Text shown:
※ ※ ※
The story involves two adjoining nations, and more specifically the
rulers of those nations, King Quience and Protector UrLeyn, and more
specifically two people close to these rulers, Vosill, the King's
physician, and DeWar, the Protector's bodyguard. It soon becomes
clear that both Vosill and DeWar are strangers to the countries in
which they live; indeed, there are tantalizing hints that at an
earlier time, in some far off place, they were lovers.
It also becomes clear that both are trying to influence the course of
history. A great empire has collapsed, and a myriad of small
kingdoms--and one republic, UrLeyn's Protectorate of Tassassen--have
sprung up in its place. Both are trying to preserve the nation in
which they now live, in hopes that the societal gains being made there
will be passed on.
And their methods? One is a bodyguard, after all, and one is a
doctor...but remember the title of the book. Little works out as one
might expect.
Inversions is not identified as a novel of the "Culture",
nor is there anything in that explicitly ties it in wih that
series...but if you ask me, both Vosill and DeWar are Special
Circumstances operatives. If you're read Use of Weapons,
you'll know what I mean.

Beneath the Vaulted Hills
The Compass of the Soul
By Sean Russell
These two books, taken together (Russell is the only author I know who
writes two-volume novels) comprise the single tale
The River Into Darkness. As such, they are a prequel to
Russell's earlier duology, Moontide and Magic Rise, which I
reviewed in the April issue.
The earlier work work spoke of a world in which there had once been mages,
the last of whom, Lord Eldritch, had died (or vanished) many decades
before. Some were trying to bring back the days of the mages, while
others were endeavouring to stop them. This work goes back to the
last days of Lord Eldritch, and describes his attempts to stamp out
the use of magery for ever.
On the whole, I enjoyed the pair; there was still a considerable
amount of obscure to-ing and fro-ing, but overall things made rather
more sense than the second half of Moontide and Magic Rise
did. My one complaint is that both volumes seem to run long. I think
a judicious amount of cutting would improve them both
considerably.

The Love Talker
By Elizabeth Peters
This is one of Peters' older books, recently re-released in paperback.
I'd not read it before, and I confess I found most of it less than
satisfying (although the ending wasn't bad). It seems that Laurie's
Aunt Lizzie has been seeing faeries in the wood (a la Arthur Conan
Doyle). She and her half-brother Doug are summoned by Aunt Ida and
Uncle Ned to help out--and to figure out whether Lizzie has finally,
after years upon years of peculiar enthusiasms, wigged out for good.
※ ※ ※
Exercise aim:
From the book reviews, list every character named in the description of The Love Talker.

Collected data:
※ ※ ※
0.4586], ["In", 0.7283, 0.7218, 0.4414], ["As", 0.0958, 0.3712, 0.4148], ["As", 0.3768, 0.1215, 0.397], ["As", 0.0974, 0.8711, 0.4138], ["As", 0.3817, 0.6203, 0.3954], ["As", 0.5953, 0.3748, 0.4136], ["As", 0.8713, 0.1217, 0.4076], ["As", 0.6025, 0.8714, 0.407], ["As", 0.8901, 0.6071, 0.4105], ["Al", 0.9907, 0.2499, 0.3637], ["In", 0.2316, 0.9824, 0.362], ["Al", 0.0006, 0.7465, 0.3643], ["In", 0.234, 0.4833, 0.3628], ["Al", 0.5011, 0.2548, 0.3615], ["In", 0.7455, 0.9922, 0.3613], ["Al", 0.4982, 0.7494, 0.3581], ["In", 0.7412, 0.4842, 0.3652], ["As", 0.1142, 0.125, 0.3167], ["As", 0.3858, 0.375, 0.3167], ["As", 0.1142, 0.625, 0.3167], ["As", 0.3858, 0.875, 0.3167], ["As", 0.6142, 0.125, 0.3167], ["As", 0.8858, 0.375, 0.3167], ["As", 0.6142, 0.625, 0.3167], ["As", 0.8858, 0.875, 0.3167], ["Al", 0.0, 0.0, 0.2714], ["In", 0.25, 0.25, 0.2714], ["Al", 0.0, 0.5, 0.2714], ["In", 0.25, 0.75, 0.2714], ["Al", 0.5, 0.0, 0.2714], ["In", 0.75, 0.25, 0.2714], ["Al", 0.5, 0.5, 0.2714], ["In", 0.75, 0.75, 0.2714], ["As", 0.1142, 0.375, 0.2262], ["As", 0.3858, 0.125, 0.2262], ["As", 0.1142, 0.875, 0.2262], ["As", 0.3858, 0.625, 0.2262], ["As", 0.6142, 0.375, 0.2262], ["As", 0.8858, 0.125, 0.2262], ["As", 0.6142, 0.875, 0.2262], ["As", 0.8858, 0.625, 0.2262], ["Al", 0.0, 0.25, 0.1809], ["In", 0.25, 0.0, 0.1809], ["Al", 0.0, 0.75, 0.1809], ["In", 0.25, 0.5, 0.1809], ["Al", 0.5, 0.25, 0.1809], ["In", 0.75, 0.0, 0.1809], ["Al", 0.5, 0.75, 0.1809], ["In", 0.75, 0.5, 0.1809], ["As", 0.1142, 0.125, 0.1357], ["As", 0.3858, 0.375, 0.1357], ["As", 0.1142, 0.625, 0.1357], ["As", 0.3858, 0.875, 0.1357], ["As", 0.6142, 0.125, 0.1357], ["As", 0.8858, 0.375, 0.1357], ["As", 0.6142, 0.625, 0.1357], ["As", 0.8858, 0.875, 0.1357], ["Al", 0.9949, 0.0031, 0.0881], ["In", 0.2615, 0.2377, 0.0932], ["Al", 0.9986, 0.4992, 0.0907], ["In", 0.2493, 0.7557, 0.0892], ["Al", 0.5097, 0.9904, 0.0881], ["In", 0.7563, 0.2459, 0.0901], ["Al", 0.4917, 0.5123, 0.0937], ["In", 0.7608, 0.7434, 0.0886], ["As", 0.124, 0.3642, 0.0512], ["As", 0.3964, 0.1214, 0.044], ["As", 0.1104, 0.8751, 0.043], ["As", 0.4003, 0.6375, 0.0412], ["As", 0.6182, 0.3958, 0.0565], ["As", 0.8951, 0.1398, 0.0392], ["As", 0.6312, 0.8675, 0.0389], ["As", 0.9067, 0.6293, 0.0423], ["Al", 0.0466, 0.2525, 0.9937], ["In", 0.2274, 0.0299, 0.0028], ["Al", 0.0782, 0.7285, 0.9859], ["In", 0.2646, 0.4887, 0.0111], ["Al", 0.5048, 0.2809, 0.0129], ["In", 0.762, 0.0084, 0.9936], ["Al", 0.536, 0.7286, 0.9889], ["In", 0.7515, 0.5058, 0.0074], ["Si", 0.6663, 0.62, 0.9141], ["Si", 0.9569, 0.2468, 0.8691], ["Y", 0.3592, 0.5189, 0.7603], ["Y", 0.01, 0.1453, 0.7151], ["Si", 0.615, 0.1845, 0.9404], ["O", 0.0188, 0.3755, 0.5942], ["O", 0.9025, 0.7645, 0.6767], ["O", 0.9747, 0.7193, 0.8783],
※ ※ ※
Answer to the problem:
- Laurie
- Aunt Lizzie
- Doug
- Aunt Ida
- Uncle Ned